Directions →
Using the document on limiting LTFS volumes to a specific user or group, answer these questions.
(a) On what date was it last updated?
(b) Within what would best practices limit volumes to specific users or groups?
(c) To how many tape volumes at a time should one user/job have exclusive access in the most efficient way to use LTFSLE?

LTFS-LE: How to Limit LTFS Volumes to a Specific User or Group
(Doc ID 2168697.1)
Last updated on MARCH 17, 2025
Applies to:
Oracle Library LTFS (Linear Tape File System) - Version All Versions and laterInformation in this document applies to any platform.
Goal
Best Practices would be to limit volumes to specific users or groups within SAMBA.
This will avoid allowing multiple users to perform write operations to a single mounted tape volume/device (folder or file system), where the files from each of those users would end up being interleaved on the tape. And those sames files, written from different users, are most likely not related. Then when a group of files created by a particular user needs to be retrieved, the tape drive will be required to perform many seek operations thus degrading performance. Likewise, if the write operations from multiple users is queued simultaneously by the operating system (OS), then fragments of several files may be interleaved. When a tape written in this fashion is read, the tape drive must perform multiple seek operations in order to retrieve even a single file,. Although the POSIX interface and LTFS Open allow this, it is strongly discouraged, as tapes written in this fashion will experience extremely poor performance during read operations. This is an aspect of LTFS Open and tape in general.
The most efficient way to use LTFSLE is to configure clients so that one user/job is limited to exclusive access to one tape volume in one tape drive at a time.

Dataset section →
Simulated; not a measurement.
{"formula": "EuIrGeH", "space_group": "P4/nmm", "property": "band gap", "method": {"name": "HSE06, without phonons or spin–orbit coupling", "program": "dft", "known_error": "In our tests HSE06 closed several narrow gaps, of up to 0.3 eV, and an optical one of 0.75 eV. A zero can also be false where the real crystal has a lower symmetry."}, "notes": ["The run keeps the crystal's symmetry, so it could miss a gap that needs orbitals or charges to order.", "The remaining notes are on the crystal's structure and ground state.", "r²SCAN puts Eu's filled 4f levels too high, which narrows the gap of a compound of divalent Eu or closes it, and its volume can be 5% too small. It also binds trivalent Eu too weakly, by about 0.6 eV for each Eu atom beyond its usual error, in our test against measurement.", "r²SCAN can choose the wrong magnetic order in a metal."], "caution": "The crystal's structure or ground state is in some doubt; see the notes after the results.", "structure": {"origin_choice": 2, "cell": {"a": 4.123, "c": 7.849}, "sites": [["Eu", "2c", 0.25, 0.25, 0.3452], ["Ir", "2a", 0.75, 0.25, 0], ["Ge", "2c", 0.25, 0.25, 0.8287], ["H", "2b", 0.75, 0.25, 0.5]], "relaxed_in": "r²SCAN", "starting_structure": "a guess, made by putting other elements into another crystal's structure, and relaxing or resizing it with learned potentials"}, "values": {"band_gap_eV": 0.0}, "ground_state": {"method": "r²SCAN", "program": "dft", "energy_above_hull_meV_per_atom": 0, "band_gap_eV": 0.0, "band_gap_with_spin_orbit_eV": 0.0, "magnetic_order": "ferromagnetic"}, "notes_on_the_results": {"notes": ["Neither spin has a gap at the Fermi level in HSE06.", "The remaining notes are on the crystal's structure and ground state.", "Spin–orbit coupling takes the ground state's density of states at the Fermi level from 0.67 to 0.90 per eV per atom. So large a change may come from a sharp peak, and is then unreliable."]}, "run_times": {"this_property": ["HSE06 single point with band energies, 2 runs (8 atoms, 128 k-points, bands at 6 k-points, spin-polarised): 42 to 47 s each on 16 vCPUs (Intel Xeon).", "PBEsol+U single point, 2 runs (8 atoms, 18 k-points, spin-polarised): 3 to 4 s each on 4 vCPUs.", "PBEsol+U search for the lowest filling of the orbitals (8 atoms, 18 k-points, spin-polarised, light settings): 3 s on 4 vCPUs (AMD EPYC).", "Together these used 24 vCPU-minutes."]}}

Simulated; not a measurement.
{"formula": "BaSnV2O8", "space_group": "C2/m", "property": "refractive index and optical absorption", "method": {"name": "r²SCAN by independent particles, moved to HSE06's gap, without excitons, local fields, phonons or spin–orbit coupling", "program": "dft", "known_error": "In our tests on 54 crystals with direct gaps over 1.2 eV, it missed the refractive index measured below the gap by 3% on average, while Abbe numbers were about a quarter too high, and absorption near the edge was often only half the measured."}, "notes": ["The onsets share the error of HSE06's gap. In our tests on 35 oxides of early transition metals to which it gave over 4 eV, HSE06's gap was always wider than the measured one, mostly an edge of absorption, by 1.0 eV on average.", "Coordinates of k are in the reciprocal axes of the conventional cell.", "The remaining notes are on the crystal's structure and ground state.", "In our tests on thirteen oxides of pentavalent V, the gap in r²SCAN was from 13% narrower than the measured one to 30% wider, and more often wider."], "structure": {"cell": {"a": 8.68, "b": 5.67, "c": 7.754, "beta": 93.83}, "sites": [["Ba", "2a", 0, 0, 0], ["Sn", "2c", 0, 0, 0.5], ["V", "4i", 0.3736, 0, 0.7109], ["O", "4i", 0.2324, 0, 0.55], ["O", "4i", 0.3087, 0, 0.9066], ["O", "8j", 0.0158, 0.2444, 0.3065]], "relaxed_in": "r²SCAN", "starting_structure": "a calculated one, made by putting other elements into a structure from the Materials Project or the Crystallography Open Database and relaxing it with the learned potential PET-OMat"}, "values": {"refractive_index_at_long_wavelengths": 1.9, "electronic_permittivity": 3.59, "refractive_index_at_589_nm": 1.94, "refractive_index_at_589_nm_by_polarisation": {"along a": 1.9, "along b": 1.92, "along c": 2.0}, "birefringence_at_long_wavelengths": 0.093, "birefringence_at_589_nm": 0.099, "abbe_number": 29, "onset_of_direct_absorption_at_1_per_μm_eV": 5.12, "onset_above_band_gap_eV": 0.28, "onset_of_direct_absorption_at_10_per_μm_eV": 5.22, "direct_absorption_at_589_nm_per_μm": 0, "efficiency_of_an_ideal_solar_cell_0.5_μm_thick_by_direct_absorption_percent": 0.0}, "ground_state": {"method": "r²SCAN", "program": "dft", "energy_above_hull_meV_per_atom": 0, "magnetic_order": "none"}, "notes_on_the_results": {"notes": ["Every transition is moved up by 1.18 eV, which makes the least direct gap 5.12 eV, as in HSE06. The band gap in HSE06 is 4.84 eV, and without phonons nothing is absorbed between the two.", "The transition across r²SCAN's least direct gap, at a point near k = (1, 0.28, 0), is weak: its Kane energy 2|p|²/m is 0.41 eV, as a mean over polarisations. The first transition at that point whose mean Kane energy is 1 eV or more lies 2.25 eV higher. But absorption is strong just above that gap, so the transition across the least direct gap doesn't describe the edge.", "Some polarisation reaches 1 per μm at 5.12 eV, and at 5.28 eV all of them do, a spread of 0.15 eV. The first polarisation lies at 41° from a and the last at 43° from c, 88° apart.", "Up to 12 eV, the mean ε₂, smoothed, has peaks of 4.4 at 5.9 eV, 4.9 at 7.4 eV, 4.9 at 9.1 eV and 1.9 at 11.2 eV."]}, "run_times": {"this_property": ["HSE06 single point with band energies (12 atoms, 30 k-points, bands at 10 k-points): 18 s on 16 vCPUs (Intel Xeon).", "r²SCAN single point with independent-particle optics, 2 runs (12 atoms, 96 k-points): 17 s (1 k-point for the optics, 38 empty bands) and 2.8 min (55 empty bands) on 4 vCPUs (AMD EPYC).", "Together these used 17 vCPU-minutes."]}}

Written response →
(a) March 17, 2025
(b) SAMBA
(c) One tape volume, in one tape drive